Daily Local News (West Chester, PA)
Advice to graduates: Earn and build self-respect
Too many young Americans possess a surplus of self-esteem, but, absent genuinely-meritorious accomplishments, too little self-respect.
“Self-esteem” in youngsters has become an insidious system of self-appreciation implanted by constant, effusive, unearned praise and cosseting from protective, overindulgent parents and other adults, plus widespread dumbed-down curricula, grade inflation and participation trophies for every child, regardless of performance.
Such praise and practices detach self-esteem from actual accomplishment, prevent realistic self-assessment, corrupt genuine self-respect and often create shallow, narcissistic social justice warriors (SJWs), permanent adolescents who don’t know what they don’t know or anything at which they’re actually good.
In their imaginations, self-satisfied SJWs’ are “heroes” speaking “truth to power,” resisting imaginary “fascists,” the “patriarchy” and are, against incredible odds, fighting for human rights and privileges they and everyone they know already possess.
The melodrama that defines their lives is almost always selfcreated and/or self-inflicted.

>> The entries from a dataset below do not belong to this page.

ordered Mg₀.₅Zn₀.₅S₀.₅Se₀.₅ (No. 6), -1.6% equibiaxial strain in (001) by LDA -> volume 21.3 Å3/atom
Gd₂Pt₅Si₂ (No. 123) by SevenNet-0 (machine-learned potential) -> volume 17.6 Å3/atom
pyrite-type PbO2 (Pa-3), +1% uniaxial strain along [111] by PBEsol -> volume 12.9 Å3/atom [experimental value: unstrained PbO2 (P42/mnm): volume = 13.87 Å³/atom (diffraction)]
Ti3Fe2Pd (P4/mmm) by LDA -> volume 13.0 Å3/atom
Computed values

Crystal  Case  Functional  Remark  ΔBE(O 1s) relative to the O mean in the defect-free film [eV]
amorphous InGaZnO4 with a low mass density of 5.24 g cm⁻³  O atom (neighbours Ga at 1.87 Å (which has 4 O), Zn at 2.02 Å (3 O), In at 2.06 Å (4 O); 2.64 Å from the defect) at an O vacancy holding one H (charge +1; as H on metal; the missing O was bonded to 2 Ga and 1 Zn; nearest metals Ga at 1.7 Å, Zn at 1.8 Å, Ga at 2.8 Å, Zn at 3.4 Å and Ga at 3.7 Å)  LAK ΔSCF on r²SCAN geometries  not checked against measurements; a learned potential made the glass; the structure isn't a minimum in HSE06; includes a lasting rearrangement of the glass; without the cell's charged background, about 0.2 eV higher per unit of positive charge  1.03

SJWs assume anything with which they disagree to be fundamentally “unjust” and, ipso facto, beyond dispute or compromise. Indignation and condemnation are self-justified by SJWs’ assumed moral vanity, a pretense which also conveniently sidesteps any requirement for rational discourse. For example, SJWs have perverted America’s historical moral case for universal civil rights, already realized, into contradictory calls to segregate races and cultures and enforce their boundaries.

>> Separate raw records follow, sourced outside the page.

DFT results

Task: estimate the LAK result for NaIO₂H₂ (space group Cmcm, no. 63) (fixed NaIO₂F₂ cell) (remark: doubtful).
Answer: hole effective mass mh* harmonically averaged over directions 2.276 m_e

In experiments on unstrained WO3 (tetragonal, P4/nmm), a = 5.25, c = 3.915 Å (above 700 °C). In experiments on unstrained WO3 (α), the density is 7.29 g/cm³ (theoretical (fully dense) density).
Task: estimate the DFT (LDA) result for tetragonal WO₃ (space group P4/nmm, no. 129) (under biaxial strain of -0.8% in the (001) plane).
Answer: lattice parameter along the a axis 5.263 Å, c-axis lattice parameter 3.901 Å, crystallographic density Dx 7.125 g/cm^3, ⟨dNN⟩ 1.820 Å, d_min(W–first shell) 1.762 Å and longest W bond length in the first coordination shell 2.140 Å

Q: What does DFT (LDA) give for In₃GaTe₂Se₂ (space group P3m1, no. 156) (under biaxial strain of +0.8% in the (0001) plane)?
A: The strain-induced change in total energy is 0.908 meV atom⁻¹ and the average in-plane stress (σxx + σyy)/2 (tensile > 0) is 0.597 GPa.

Task: estimate the HSE06@PBE result for Zn₄ZrGeSi₂N₈ (space group P1, no. 1).
Answer: calculated bandgap energy 3.65 eV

Critical of “cultural appropriation,” SJWs nonsensically claim to approve of cultural engagement, but that, by not allowing their expression, adoption or interpretation by more “privileged” groups, they are “combatting racism” and protecting “marginalized” cultures.
“Appropriation” implies theft of tangible items. In the case of culture, though, common conveniences and practices — travel, media, the internet, intermarriage — exist to reach out to, experience, appreciate and enjoy other cultures. Appreciation isn’t theft; it’s merely interaction.

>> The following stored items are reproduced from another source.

Computed values

Formula; Space group; Method; Net magnetic moment [μB/atom]
Na2NpPuCl8; P2/m; r²SCAN+U; 0.08
Co4SnSe8; F-43m; DFT (r2SCAN); 0.00
Rb2NpO2F4; C2/m; r²SCAN+U; 0.11
Ni2Pt3Ge; Cmmm; DFT (r2SCAN); 0.00
Cs2RbAgF6; Fm-3m; DFT (r2SCAN); 0.00
Ta3WMn8; P1; DFT (r2SCAN); 0.13
Li2FeCl4; Cmmm; r²SCAN+U; 0.00
TlCuPu2S4; Cmcm; DFT (r2SCAN); 0.00
La4ZrSn3; I4/mcm; DFT (r2SCAN); 0.29
YTi3; P63/mmc; DFT (r2SCAN); 0.00
K5AmO6; C2/m; DFT (r2SCAN); 0.17
CsSrNpCl6; P-31c; r²SCAN+rVV10; 0.44
Ca5In; C2/m; DFT (r2SCAN); 0.00
Ag3ZrCl2F6; C2/m; DFT (r2SCAN); 0.08
Gd4Po3S4; C2/m; r²SCAN+rVV10; 0.00
NaPu2Br6; R3; r²SCAN+U; 1.22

Cultural appropriation is but one example of how SJWs attempt to escape reality.
But denying logic and rejecting conventional standards allows unaccomplished SJWs to become whatever they imagine.
Reality becomes fantasy, and, when fantasy prevails, absurdities multiply: “Personal and group affirmation” “micro-aggressions,” “trigger warnings,” “safe spaces,” “gender-neutral pronouns,” “gender-fluidity,” “white privilege,” “cultural equivalency,” “anti-bias and sensitivity training” — the list is endless.
By imposing cultural groupthink, SJWs attempt to make normal people fearful, hesitant to express “blasphemous” views in order to avoid unhinged accusations of thought-crime.
Unaccomplished SJWs use verbal bullying to boost self-esteem, delegitimize opposition to their affectations of cultural hegemony and gain an illusion of power.
But, self-esteem is ephemeral, vulnerable to disappointments or blows to one’s self-image, especially those inflicted by inevitable encounters with the real world’s indifference to adolescent self-esteem.
Self-esteem and self-respect differ fundamentally.
Self-respect is based upon a recognition of one’s own intrinsic and demonstrated value, skills, accomplishments and an understanding of one’s personal responsibilities and obligations to self, family and community.
Unlike self-esteem, self-respect helps people face and overcome real world challenges.
Graduates, respect yourselves. Earn it.